Exercise text:
⁂

Резюме. The Clapeyron equation specifies the variation of the pressure, \(P\), with respect to the temperature, \(T\), of a closed two-phase one component system at the phase boundary under conditions of thermodynamic equilibrium. Even though in the context of the traditional derivation of this equation (as presented in most books on undergraduate/ postgraduate Physical Chemistry or Thermodynamics), \(G_{m, i}(P, T)\) (where \(i=1\) and 2) curves are not presented, the derivation involves the consideration of two points on each of these curves subject to the condition that the two phases are in equilibrium with each other. Geometrically, this implies the separate movement from an initial to a final point (in the neighborhood of the initial point) on the two \(G_{m, i}(P, T)\) (where \(i=1\) and 2 ) curves which incidentally are congruent at the phase boundary. At first glance, however, it is not trivial to geometrically (graphically) visualize this movement from the equations that are presented in the tradiational derivation of the Clapeyron equation, thereby, possibly causing a certain amount of confusion. In the present work, a conceptually simpler and mathematically rigorous derivation of the Clapeyron Equation is presented where the quantity of interest that is considered is \(\Delta G_{m}(P, T)=G_{m, l}(P, T)-G_{m, 2}(P, T) . \Delta G_{m}(P, T)\) is equal to zero at the phase boundary and, thereby, \(d \Delta G_{m}(P, T)\) is also equal to zero at the phase boundary. This key idea then makes it possible to focus on a single point in the \(\Delta G_{m}(P, T)\) curve that occurs at the phase boundary between the two phases in deriving the Clapeyron Equation and also to geometrically visualize the phase equilibrium situation.

Ключови думи: Clapeyron equation, phase equilibria, chemical thermodynamics, molar Gibbs energy, equilibrium thermodynamics

The Clapeyron equation

The Clapeyron equation (Atkins & Paula, 2003) shown in Eq. (1) determines the variation in the pressure, \(P\), with respect to the temperature, \(T\), of a closed one component system that contains two phases, 1 and 2, which are in equilibrium with each other.

(1) \[ \tfrac{d P}{d T}=\tfrac{\Delta S_{m}}{\Delta V_{m}} \]

In Eq. (1), it is important to note that \(\Delta S_{m}\) represents the difference in molar entropies of the two phases namely, phase 1 and phase 2, while \(\Delta V_{m}\) represents the difference in molar volumes of these two phases.

⁂

Exercise requirements:
List all the keywords that the text on the Clapeyron equation gives after its abstract.

⁂

DFT results

compound  space group  case  theory  remark  result
orthorhombic B3ON2F  Pnma, No. 62  -  r²SCAN+rVV10  -  energy of formation -2.0 eV/atom
KAlGeO4  P21  neutral O vacancy  r2SCAN  -  change of the net moment by a vacancy 0.00 μB
cubic Nb3Pd  Pm-3n, No. 223  -  r2SCAN  -  energy of formation -0.2 eV/atom
tetragonal Ta4FeSi  P4/mcc, No. 124  (1 1 0) surface plane  r2SCAN  -  surface energy 2.9 J/m2
hexagonal CuAs  P6_3/mmc, No. 194  -  r2SCAN  -  density 7.28 g/cm³; energy above competing phases 62 meV/atom; cohesive energy 3.33 eV/atom; states at Fermi level 0.42 per eV per atom
monoclinic SbAs3O9  P2_1/c, No. 14  (1 0 -2) surface plane  r2SCAN  -  surface energy 0.4 J/m2
triclinic Li2MgMo6Se8  P1, No. 1  -  r2SCAN  -  bulk modulus 56 GPa
tetragonal Bi2MgO4  P4_2/mbc, No. 135  -  the study of doping limits (r²SCAN, against HSE06's band edges)  -  p-type doping limit above the valence-band top 1.19 eV
triclinic Ba8Pd8O23  P-1, No. 2  -  r2SCAN  the magnetic order is undecided  largest atomic moment 0.18 μB
rhombohedral NaHoSe2  R-3m, No. 166  -  r²SCAN+rVV10  -  density 5.80 g/cm³; energy above competing phases -154 meV/atom
orthorhombic NaLaSiO4  Pnma, No. 62  -  PBEsol, at the ground state's structure  -  estimated depth of Ce³⁺'s 5d level below the conduction band 0.07 eV
triclinic Hf5W3O19  P-1, No. 2  (1 0 0) surface plane  r2SCAN  -  adsorption energy of H2O on a metal or metalloid ion -1.27 eV; adsorption energy of NH3 on a metal or metalloid ion -1.66 eV; adsorption energy of H2O on a metal or metalloid ion less that of NH3 0.39 eV
Zn4Ta2O9  P-3c1  -  r2SCAN  -  density 7.77 g/cm³; energy above competing phases 31 meV/atom; cohesive energy 5.46 eV/atom
tetragonal Ni4OF6  P4/mbm, No. 127  -  r²SCAN+U  -  calculated band gap 4.5 eV
tetragonal KB5C  P4/nmm, No. 129  -  r2SCAN  -  density 2.50 g/cm³; energy above competing phases -59 meV/atom; cohesive energy 5.83 eV/atom
trigonal Zr2Tl2N  P-3m1, No. 164  -  r2SCAN  -  net moment 0.0 μB/atom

⁂

Exercise response:
Clapeyron equation, phase equilibria, chemical thermodynamics, molar Gibbs energy, equilibrium thermodynamics